▶ [Excerpted text]
11 March 2013

quandries of life

I don't like hate, it's such a life-sapping emotion. It takes time and energy and makes you focus on something you don't even like... I do get angry though, and I'm furious with the husband.
 
Poor madam is STILL upset about his flying visit last week. She had to be forced to school again today and I feel so frustrated. I know she loves school, all her friends and her teacher but at the moment all she wants is to be with me. She is seeing monsters in the dark again and we'd got past that. She hasn't spent a whole night in her bed since he visited. And although she always comes into my bed in the morning it's usually 7am not midnight.
 
She seemed to have been under the idea that as daddy had been in the house then he'd be staying. All children want their parents together, I understand that, but it's just not going to happen. And she's obviously been thinking about why daddy isn't with mummy any more as she's gone back to telling all and sundry that daddy punched mummy. I had hoped we wouldn't have to go through that again.
 
I'm struggling to know what to do for best for her, I'm convinced that keeping to her routine as much as possible is the best thing for her. The more she sees that her world is still the same the better it is for all of us. I've been letting her do the things that she seems to need to help keep her safe, she took Pat-a-cake her cat to school with her today. But I'm going to have to let the real world back in soon. She can't learn to wallow, it'll not be good for her in the long run. I need to help her learn that it's ok to be upset but that we have to get on with things at the same time. It feels too young to teach her that, but I guess she was always going to learn it eventually.

▶ [Exercise details]
Using the post headed "quandries of life", give short answers to these questions, numbered to match.
1. What kind of emotion does the writer call hate?
2. At what time in the morning does madam usually come into the writer's bed, when it isn't midnight?
3. What did she take to school with her on the day of the post?

▶ [Entries provided]
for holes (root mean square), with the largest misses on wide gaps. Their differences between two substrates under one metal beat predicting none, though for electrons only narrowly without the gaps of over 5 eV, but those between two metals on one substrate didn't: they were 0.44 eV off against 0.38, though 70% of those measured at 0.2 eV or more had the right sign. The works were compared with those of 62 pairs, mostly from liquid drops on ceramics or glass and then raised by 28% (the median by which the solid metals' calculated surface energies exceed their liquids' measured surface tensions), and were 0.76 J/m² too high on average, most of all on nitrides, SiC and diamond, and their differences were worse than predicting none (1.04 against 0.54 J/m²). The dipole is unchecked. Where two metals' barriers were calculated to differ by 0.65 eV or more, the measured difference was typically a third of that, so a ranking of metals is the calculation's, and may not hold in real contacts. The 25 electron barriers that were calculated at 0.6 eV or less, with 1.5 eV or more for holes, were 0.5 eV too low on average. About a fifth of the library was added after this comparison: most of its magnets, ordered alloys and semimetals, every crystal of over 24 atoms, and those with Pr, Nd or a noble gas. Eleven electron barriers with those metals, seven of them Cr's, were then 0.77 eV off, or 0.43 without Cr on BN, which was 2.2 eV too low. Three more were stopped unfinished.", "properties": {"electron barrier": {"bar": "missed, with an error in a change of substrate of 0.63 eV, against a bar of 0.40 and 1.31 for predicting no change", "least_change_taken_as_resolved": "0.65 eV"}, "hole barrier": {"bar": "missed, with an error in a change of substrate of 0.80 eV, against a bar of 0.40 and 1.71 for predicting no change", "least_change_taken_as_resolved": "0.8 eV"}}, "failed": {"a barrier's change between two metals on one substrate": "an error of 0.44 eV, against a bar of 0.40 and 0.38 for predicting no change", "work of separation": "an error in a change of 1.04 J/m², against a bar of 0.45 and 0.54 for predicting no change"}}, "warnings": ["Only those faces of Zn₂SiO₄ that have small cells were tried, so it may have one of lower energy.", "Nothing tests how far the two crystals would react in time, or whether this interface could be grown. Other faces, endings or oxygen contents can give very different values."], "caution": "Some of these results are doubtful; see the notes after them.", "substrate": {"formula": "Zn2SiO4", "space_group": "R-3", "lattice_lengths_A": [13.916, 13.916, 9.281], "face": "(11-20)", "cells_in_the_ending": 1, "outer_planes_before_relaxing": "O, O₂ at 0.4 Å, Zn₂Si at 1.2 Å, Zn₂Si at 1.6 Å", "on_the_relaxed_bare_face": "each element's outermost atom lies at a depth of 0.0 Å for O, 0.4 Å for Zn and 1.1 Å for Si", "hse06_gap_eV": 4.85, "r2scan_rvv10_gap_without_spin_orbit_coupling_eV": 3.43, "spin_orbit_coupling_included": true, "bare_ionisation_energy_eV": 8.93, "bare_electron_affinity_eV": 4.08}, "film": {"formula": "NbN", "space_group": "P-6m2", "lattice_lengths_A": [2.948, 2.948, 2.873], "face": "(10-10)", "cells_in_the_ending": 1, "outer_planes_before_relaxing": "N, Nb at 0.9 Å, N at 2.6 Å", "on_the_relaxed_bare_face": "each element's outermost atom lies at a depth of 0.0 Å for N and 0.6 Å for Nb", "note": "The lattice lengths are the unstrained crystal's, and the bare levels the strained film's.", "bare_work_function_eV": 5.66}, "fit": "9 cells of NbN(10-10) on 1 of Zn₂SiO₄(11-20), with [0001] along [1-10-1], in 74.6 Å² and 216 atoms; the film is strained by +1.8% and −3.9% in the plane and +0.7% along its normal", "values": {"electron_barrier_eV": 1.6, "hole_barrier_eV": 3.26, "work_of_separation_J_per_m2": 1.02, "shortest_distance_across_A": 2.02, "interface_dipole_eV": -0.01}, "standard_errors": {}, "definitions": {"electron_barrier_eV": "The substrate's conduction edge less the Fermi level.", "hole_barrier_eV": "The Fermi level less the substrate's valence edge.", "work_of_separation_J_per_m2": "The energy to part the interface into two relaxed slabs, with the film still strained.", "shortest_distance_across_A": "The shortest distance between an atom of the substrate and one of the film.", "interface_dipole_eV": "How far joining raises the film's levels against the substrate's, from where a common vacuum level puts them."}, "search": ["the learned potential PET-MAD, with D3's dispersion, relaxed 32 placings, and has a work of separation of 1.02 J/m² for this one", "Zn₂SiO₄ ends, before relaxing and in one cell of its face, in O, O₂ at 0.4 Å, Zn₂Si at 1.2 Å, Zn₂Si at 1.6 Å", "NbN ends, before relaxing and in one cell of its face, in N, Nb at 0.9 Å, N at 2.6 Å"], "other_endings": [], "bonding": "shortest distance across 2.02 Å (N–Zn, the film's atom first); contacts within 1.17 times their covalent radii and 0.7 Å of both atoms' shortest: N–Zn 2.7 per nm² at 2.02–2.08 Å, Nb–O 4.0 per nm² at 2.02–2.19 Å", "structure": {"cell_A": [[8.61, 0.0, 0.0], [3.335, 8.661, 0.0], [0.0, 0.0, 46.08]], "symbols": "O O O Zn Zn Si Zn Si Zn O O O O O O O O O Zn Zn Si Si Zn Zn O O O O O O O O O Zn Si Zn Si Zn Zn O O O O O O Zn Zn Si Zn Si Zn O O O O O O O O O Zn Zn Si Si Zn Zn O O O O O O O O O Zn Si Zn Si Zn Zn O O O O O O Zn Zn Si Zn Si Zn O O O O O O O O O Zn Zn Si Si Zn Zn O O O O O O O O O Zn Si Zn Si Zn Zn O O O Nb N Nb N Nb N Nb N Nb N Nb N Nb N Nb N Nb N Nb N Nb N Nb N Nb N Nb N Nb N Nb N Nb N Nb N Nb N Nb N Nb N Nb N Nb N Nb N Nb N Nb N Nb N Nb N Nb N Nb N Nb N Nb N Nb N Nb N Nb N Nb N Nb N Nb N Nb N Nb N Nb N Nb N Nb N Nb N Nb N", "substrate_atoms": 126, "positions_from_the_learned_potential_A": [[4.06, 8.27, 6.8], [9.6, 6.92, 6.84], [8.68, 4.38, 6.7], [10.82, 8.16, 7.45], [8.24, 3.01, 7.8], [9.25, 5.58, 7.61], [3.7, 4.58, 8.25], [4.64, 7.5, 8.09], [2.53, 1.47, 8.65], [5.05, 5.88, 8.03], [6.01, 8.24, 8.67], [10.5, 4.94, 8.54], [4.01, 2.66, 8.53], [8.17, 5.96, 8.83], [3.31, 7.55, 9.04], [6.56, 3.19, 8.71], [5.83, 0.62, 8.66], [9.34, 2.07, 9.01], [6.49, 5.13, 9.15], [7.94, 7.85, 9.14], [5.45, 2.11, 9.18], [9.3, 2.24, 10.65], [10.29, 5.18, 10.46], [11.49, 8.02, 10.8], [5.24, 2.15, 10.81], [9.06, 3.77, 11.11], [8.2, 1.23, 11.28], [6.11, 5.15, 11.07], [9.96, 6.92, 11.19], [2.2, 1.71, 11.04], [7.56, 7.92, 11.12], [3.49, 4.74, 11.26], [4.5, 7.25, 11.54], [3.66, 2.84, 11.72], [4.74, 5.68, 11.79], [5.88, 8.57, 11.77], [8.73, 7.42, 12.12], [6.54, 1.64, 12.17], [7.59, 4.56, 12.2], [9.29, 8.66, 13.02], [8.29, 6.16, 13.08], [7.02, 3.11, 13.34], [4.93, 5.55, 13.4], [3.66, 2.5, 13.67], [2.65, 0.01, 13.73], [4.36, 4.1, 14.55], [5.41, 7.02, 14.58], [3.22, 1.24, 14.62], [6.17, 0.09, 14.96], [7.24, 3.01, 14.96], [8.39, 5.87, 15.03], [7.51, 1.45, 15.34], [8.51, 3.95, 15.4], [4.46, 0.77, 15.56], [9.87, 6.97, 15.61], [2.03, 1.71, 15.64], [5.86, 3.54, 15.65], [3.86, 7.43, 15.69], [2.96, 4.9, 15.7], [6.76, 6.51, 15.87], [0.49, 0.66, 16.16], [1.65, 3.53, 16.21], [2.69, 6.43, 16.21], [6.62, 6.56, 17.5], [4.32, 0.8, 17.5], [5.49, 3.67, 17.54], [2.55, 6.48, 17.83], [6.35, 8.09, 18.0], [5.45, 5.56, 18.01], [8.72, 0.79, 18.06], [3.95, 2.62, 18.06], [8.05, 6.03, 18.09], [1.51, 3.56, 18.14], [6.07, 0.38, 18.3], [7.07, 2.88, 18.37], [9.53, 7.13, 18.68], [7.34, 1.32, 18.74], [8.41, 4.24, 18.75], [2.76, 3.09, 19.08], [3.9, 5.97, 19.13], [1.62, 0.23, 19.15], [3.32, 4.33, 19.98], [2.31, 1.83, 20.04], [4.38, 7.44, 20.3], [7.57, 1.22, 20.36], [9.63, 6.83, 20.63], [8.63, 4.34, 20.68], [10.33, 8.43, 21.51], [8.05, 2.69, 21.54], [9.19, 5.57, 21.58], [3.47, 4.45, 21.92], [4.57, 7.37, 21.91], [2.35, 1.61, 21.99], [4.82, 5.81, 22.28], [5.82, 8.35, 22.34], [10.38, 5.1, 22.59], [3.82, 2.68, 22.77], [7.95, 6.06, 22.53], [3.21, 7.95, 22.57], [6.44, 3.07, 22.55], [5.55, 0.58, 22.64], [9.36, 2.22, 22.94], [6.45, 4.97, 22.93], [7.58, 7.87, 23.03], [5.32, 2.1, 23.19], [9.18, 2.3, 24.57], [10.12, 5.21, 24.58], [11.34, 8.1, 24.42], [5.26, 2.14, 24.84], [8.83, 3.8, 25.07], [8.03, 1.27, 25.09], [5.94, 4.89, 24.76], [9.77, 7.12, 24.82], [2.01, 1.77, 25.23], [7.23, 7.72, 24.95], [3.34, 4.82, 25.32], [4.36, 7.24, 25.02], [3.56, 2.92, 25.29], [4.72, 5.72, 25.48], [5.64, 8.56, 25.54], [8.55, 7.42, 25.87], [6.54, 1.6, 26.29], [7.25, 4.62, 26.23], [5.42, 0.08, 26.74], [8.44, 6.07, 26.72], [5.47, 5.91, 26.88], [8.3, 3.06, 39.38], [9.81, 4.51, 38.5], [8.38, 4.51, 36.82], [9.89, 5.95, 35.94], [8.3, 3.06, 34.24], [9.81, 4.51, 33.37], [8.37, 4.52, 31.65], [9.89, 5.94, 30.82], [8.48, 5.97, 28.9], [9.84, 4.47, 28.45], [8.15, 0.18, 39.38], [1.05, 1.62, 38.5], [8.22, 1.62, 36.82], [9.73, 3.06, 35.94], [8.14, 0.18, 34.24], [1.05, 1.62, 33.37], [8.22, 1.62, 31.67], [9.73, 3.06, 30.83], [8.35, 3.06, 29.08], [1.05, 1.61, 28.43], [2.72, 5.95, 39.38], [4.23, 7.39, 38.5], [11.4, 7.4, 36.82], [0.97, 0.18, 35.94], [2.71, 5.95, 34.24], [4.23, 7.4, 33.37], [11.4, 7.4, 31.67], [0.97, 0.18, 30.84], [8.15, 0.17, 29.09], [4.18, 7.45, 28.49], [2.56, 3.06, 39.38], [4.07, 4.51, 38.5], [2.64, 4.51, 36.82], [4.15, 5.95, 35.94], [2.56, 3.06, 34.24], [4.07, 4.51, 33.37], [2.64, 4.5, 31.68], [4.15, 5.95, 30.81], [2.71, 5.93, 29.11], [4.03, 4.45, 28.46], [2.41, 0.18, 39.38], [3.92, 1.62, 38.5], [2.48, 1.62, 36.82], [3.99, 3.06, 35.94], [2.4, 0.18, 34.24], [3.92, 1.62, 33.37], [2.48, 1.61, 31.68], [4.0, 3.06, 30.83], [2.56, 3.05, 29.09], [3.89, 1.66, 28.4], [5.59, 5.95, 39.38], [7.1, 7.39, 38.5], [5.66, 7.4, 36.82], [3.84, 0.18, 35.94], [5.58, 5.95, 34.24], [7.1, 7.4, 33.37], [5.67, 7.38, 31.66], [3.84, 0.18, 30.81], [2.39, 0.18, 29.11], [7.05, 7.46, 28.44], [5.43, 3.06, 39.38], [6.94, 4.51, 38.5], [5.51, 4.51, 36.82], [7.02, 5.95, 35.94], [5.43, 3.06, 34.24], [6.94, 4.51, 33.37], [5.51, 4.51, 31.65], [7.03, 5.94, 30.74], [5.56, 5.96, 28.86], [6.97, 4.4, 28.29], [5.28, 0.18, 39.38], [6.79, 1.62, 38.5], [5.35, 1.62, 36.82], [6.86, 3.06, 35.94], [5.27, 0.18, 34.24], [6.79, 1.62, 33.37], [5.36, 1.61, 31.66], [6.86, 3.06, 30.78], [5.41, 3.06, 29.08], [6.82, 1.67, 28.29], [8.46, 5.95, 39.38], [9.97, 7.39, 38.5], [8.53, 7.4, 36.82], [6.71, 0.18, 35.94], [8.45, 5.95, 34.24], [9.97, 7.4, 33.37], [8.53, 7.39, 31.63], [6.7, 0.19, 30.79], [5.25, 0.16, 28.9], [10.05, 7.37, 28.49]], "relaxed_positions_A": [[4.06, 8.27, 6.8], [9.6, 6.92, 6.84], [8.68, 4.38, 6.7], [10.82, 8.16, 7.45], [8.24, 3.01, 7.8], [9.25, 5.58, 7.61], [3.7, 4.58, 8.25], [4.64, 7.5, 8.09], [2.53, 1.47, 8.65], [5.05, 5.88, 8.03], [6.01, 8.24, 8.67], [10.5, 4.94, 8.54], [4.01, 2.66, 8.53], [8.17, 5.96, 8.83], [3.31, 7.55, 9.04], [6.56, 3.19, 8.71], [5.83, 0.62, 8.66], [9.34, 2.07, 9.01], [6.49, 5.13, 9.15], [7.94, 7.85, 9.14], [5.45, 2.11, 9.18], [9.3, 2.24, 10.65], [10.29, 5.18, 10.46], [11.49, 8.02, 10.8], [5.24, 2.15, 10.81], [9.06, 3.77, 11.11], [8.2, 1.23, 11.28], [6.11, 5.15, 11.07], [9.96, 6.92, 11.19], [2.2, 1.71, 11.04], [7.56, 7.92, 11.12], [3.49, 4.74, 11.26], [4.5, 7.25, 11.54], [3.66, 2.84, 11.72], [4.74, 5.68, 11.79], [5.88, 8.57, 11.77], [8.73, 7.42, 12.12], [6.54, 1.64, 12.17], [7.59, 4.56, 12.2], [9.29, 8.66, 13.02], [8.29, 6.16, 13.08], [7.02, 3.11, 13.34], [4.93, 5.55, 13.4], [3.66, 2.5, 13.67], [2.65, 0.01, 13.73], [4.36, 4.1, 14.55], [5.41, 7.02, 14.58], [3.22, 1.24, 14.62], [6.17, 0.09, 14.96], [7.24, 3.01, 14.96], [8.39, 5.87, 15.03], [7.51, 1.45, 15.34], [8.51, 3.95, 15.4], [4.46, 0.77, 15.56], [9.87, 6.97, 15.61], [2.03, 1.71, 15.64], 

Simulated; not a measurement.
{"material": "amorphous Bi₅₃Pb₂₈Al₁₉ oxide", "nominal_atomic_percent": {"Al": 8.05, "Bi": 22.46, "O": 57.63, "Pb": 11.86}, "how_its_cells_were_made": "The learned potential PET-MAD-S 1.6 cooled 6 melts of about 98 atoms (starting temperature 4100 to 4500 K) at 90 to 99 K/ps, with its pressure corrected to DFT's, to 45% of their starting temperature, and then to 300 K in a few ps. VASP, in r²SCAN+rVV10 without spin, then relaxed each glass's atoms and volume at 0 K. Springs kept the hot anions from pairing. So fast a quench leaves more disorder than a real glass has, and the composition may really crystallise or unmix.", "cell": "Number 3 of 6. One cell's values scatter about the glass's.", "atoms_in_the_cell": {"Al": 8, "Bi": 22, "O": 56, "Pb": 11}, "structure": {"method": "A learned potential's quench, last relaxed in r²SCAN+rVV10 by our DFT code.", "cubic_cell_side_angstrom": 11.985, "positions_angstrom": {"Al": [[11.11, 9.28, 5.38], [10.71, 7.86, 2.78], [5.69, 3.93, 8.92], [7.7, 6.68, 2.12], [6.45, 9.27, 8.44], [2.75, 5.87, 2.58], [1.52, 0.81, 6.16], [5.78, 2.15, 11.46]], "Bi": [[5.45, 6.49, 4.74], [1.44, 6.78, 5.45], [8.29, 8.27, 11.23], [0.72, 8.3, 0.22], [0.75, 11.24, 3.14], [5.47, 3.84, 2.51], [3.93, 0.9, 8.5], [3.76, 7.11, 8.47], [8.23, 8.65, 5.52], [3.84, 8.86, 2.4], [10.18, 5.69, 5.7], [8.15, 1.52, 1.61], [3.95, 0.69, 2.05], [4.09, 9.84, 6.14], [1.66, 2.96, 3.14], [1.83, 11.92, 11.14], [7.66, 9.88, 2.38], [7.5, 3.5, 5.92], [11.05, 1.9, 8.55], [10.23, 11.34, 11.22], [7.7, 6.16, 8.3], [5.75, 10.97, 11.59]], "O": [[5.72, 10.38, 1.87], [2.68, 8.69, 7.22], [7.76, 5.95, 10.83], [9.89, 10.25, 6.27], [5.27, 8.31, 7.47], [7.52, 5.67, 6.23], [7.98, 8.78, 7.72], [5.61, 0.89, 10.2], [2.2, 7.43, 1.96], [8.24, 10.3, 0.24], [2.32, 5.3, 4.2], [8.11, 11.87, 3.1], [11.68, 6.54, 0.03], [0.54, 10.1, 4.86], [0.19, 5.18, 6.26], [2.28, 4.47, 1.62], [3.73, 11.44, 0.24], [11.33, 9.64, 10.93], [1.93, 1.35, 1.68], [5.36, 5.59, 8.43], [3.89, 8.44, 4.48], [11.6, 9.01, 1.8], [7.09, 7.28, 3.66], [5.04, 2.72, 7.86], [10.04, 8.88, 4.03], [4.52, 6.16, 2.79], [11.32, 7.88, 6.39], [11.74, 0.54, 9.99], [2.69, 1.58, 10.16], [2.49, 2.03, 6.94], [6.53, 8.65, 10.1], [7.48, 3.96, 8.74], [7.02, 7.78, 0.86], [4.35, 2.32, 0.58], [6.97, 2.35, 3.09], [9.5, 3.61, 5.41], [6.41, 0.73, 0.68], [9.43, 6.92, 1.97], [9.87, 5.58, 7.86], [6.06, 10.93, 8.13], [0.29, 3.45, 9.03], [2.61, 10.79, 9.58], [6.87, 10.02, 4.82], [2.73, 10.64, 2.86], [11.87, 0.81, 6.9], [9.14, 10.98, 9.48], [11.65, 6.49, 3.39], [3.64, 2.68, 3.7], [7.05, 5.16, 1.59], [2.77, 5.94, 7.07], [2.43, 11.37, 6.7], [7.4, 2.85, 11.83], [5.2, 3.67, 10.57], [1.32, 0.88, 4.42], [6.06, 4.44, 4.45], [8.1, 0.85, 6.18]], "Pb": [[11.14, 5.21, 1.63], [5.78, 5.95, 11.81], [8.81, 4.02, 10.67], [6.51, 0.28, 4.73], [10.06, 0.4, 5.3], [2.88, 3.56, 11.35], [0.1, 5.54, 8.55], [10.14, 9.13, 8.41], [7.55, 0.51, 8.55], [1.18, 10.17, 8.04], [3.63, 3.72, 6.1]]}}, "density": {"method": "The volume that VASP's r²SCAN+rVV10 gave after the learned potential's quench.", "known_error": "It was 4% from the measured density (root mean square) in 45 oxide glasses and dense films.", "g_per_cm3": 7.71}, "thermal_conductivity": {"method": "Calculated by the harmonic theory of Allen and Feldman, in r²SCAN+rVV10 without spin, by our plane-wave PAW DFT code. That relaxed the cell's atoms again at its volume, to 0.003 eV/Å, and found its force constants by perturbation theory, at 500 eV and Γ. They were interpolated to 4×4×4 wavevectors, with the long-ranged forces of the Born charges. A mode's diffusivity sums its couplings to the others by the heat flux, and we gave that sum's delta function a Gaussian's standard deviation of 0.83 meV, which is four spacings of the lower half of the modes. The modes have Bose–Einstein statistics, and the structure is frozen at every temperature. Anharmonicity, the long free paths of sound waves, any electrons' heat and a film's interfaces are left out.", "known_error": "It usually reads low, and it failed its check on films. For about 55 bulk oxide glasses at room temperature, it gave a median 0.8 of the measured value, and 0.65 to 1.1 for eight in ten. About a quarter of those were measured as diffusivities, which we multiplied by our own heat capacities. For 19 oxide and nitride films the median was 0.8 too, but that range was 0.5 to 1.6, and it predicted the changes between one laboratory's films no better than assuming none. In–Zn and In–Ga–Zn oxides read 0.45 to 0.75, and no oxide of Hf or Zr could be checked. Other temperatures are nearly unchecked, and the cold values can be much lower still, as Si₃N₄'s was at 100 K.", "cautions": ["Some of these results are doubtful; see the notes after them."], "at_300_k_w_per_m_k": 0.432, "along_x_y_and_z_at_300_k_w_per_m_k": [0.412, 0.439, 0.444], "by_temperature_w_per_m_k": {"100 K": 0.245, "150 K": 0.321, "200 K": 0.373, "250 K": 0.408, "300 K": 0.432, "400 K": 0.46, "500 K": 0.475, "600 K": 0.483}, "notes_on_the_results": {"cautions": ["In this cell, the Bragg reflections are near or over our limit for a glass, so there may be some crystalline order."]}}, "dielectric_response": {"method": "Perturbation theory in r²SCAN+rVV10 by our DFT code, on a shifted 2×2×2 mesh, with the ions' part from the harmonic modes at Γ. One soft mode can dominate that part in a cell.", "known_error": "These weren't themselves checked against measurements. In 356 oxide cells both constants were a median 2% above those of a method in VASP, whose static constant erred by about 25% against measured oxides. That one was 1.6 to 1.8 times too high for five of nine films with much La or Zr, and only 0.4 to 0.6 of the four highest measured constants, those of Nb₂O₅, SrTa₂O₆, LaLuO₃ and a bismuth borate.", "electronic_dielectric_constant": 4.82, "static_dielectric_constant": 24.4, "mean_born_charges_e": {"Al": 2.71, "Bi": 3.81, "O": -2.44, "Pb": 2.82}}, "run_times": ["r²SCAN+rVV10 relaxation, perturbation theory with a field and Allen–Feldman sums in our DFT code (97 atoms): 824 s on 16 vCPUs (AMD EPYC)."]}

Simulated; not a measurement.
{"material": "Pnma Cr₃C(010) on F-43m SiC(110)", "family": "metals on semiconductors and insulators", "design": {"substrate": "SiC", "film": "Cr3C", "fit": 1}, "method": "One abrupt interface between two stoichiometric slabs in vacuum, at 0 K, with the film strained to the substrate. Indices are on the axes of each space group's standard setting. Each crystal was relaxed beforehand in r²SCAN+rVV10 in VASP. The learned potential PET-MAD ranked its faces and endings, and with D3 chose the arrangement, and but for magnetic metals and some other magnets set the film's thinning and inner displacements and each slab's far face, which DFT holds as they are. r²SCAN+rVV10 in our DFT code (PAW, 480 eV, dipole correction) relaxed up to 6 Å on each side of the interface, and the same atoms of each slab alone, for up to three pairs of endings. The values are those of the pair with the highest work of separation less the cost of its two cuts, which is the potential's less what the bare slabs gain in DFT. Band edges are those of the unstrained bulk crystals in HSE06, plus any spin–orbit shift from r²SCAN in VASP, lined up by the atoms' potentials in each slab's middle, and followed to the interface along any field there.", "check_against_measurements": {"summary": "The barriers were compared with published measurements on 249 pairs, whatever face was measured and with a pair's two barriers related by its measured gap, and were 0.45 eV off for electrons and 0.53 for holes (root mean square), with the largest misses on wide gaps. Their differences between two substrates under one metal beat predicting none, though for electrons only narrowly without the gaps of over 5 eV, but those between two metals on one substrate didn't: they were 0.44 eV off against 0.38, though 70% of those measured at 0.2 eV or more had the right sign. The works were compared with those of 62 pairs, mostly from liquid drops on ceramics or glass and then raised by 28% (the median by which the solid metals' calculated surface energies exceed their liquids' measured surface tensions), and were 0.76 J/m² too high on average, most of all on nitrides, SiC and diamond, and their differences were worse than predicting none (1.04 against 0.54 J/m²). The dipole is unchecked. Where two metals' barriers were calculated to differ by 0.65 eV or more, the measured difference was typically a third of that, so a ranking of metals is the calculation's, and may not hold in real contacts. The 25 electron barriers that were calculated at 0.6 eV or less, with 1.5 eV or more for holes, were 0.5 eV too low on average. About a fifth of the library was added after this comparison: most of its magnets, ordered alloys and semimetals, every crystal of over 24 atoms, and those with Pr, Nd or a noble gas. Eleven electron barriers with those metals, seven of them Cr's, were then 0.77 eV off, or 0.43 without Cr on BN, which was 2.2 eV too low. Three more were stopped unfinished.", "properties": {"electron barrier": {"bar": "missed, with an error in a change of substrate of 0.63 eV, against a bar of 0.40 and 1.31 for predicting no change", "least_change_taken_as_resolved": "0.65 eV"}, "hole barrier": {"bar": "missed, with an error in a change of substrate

▶ [Answer to this exercise]
1. A life-sapping emotion.
2. 7am.
3. Pat-a-cake her cat.